**EXERCISE DIRECTIONS**
What is the count of lines below that include "left"? Reply with nothing else.

▼

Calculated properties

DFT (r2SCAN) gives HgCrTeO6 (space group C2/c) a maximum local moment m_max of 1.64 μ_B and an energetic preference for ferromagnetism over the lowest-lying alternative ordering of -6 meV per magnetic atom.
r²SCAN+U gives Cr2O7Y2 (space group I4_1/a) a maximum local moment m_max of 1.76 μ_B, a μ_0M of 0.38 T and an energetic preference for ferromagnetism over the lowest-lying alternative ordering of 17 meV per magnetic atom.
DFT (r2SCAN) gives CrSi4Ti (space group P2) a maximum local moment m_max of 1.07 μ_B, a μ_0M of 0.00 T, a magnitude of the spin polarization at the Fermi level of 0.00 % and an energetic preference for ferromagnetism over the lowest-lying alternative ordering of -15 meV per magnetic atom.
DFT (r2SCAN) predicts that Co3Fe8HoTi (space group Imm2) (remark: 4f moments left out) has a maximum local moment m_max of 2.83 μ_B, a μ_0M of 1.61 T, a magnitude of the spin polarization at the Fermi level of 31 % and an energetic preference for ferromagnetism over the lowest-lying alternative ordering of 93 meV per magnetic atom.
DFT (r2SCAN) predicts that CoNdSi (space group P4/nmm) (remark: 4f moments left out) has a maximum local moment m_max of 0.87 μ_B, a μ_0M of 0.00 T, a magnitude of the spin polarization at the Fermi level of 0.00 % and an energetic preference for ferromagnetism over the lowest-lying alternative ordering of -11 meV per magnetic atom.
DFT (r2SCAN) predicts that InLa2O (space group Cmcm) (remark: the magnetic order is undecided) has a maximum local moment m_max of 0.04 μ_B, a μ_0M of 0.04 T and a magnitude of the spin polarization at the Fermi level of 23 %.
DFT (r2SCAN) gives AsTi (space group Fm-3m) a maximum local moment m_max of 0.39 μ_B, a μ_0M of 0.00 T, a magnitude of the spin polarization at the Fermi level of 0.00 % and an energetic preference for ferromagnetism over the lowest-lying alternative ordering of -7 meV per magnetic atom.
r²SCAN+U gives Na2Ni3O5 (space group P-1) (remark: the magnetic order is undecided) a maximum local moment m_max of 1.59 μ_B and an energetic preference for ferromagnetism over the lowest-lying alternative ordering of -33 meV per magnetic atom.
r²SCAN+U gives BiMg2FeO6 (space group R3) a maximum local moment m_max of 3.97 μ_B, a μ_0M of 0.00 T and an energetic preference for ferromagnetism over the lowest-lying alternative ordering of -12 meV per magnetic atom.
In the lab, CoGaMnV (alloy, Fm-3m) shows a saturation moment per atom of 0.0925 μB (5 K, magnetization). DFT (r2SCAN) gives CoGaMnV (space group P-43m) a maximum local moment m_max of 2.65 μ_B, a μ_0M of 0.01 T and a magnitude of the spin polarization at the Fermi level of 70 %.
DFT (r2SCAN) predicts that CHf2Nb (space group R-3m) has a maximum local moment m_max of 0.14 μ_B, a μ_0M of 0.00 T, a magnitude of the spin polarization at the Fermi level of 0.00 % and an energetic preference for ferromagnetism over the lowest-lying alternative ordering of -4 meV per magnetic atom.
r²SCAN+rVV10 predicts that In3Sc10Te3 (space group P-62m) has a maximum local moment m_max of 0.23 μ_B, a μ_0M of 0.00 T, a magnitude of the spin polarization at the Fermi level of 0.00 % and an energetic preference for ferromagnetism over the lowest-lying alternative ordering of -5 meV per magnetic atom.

▲

**FINISHED EXERCISE**
2